He would come closer to a girl and randomly ask her:
-How much does the polar bear weighs?
-IDK ayy lmao
-Enough to break the ice, Hi, I'm... :)

It actually worked.
 
Ok I've got a question why in gods name do I alwyas fall for someone i know I'll never see again or ever get? Ffs it's annoying I was out with a friend having coffee and I start falling for the waitress. But we are catching up again probably at the same place so I am not sure what to do. My friend is like a master when it comes to women maybe He could help me :p.
 
Ok I've got a question why in gods name do I alwyas fall for someone i know I'll never see again or ever get? Ffs it's annoying I was out with a friend having coffee and I start falling for the waitress. But we are catching up again probably at the same place so I am not sure what to do. My friend is like a master when it comes to women maybe He could help me :p.

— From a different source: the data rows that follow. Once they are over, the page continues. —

First-principles data

AcCd2BiO6 in R3 (-2.4% biaxial strain in the (0001) plane) was studied in r2SCAN, where its theoretical minimum vertical band gap equals 1.346 eV.
Experiment gives SiO2 (P3221) at ambient pressure a volume of 12.54 Å³/atom (diffraction). Within HSE06, SiO2 in Ama2 (at 8 GPa) is found to have an atomic volume of 13 Å³/atom.
Ba4O2SeTe in Amm2, #38 (keeping the Sr4O2TeSe lattice) was studied in HSE06, where its theoretical minimum vertical band gap equals 2.430 eV and its median optical excitation energy equals 7.013 eV.
Within HSE06, AgCu3S8Si2Zn2 in C2, #5 is found to have an enthalpy of formation of -0.6 eV per atom.
Ag2SeSiTe2 in Cmc21, #36 was studied in optB88-vdW (remark: doubtful: the gap is so narrow that the bands may be inverted), where its harmonic average of the effective mass of holes over crystal directions equals 0.577 m0.
S10V4Zr in P-3m1, #164 was studied in TASK, where its magnetic moment equals 0.3 Bohr magnetons per atom.
Within LDA, SSe3Sr4 in P4/mmm, #123 is found to have a theoretical minimum vertical band gap of 2.105 eV.
Au4CuGa in Cmmm, #65 was studied in MACE-MPA-0 (machine-learned potential), where its wavenumber of the lowest-lying optical phonon at the Brillouin zone centre (negative if imaginary) equals 55.33 cm^-1.
Within PBEsol+DMFT, Cu2Fe in P21/m, #11 (remark: not the ground state) is found to have a max. long-lived d moment (PM state) of 2.220 Bohr magnetons and a largest instantaneous d-shell moment m_inst of 2.539 Bohr magnetons.
Within HSE06, C4Si3 in C2/m, #12 ([100]–[010] shear strain: +3%) is found to have a theoretical band gap of 1.4 eV.
Within HSE06@PBE, C6Si5Sn in R3, #146 (-3% uniaxial strain parallel to [0001]) is found to have a theoretical minimum vertical band gap of 3.857 eV.
Within r²SCAN+SOC, Zr4BN3 in Pm-3m (at 2 GPa) is found to have an atomic volume of 13 Å³/atom.
Within HSE06, Cl8Hg2K2Pd in C2/m, #12 (+1.5% biaxial strain parallel to (100)) is found to have an atomic volume of 30 Å³/atom.
Ag3AuHg2O8 in P-1 was studied in MACE-MPA-0 (machine-learned potential) (remark: without LO-TO splitting), where its highest phonon wavenumber at q = 0 (without LO–TO splitting) equals 538 cm^-1.
BaSr2ZnSb2O in I4mm was studied in SCAN, where its DOS within ~0.2 eV of E_F equals 0.339 states/eV per atom.
Mg4NiRhPd2Sb4 in I222 was studied in PBEsol, where its enthalpy of formation equals -0.5 eV per atom.
Within SevenNet-l3i5 (machine-learned potential), Mg4SSe2Te in C2, #5 is found to have an enthalpy of formation of -1.2 eV per atom.
Within EV93, Cl2O in I41/amd, #141 (at 2 GPa) (remark: doubtful) is found to have a harmonic average of the effective mass of holes over crystal directions of 2.490 m0.
Fe3SbW2 in P63/mmc, #194 was studied in LDA (remark: doubtful: it includes the strain energy of another functional's geometry), where its enthalpy of formation equals 0.1 eV per atom.
AuN2Nb in R-3m, #166 was studied in PBEsol, where its K_0 equals 215 GPa.
In the lab, V3O5 (C2/c) at ambient pressure shows a volume of 10.17 Å³/atom (diffraction). high-temperature trivanadium pentoxide in C2/c, #15 (at 7.5 GPa) was studied in r2SCAN, where its atomic volume equals 10 Å³/atom.
Within HSE06@PBE, Ge3O8Sn5 in P4mm, #99 (+1.5% biaxial strain parallel to (001)) is found to have a theoretical minimum vertical band gap of 1.240 eV.
Within rev-vdW-DF2+SOC, HI2Lu in P63/mmc, #194 (keeping the LaHI2 lattice) is found to have a conduction-band effective mass of 0.77 m0.
Within PET-MAD-S 1.6 (machine-learned potential), Ga2Ru3V3 in R3m, #160 is found to have a K_0 of 209 GPa.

Don't be bashful. Give her the tip
 
Ok I've got a question why in gods name do I alwyas fall for someone i know I'll never see again or ever get? Ffs it's annoying I was out with a friend having coffee and I start falling for the waitress. But we are catching up again probably at the same place so I am not sure what to do. My friend is like a master when it comes to women maybe He could help me :p.
Eh, it took me a bit to come to a realization that almost every woman I see out and about will be forgotten within the next few few hours of my life. Don't cling onto women you see, dude. If it's someone you know you'll never see again, try not to get too much of an attachment due to attraction, but if it's someone that you see frequently, try to push the boundaries and try and get to know them. In example: someone you see on the bus leading to the college you go to, or someone you see in or around your school.

If there are any typos in this, it's because I'm typing this in the direct morning sun.... I need some sunglasses before my eyes turn into what roasted marshmallows look like.
 
Should I admit to a girl that I like her and then tell her if I have a chance on her or not because I've been friends with a girl lately and becoming close though.
 
Ok I've got a question why in gods name do I alwyas fall for someone i know I'll never see again or ever get? Ffs it's annoying I was out with a friend having coffee and I start falling for the waitress. But we are catching up again probably at the same place so I am not sure what to do. My friend is like a master when it comes to women maybe He could help me :p.

Most of the girls I like I will never see again I don't know why ? it's like their is a force that takes them away.
 
So an update on my relationship with this girl: I'm not in the friendzone anymore I think. She came over and we watched a movie and she sat on my lap for most of it. I'm still kicking myself for not kissing her though...
 
So an update on my relationship with this girl: I'm not in the friendzone anymore I think. She came over and we watched a movie and she sat on my lap for most of it. I'm still kicking myself for not kissing her though...

You'll get her next time :d
 
I will have to find a girl with the same kind of standards and behaviour and characteristics as her that isn't going to be easy find.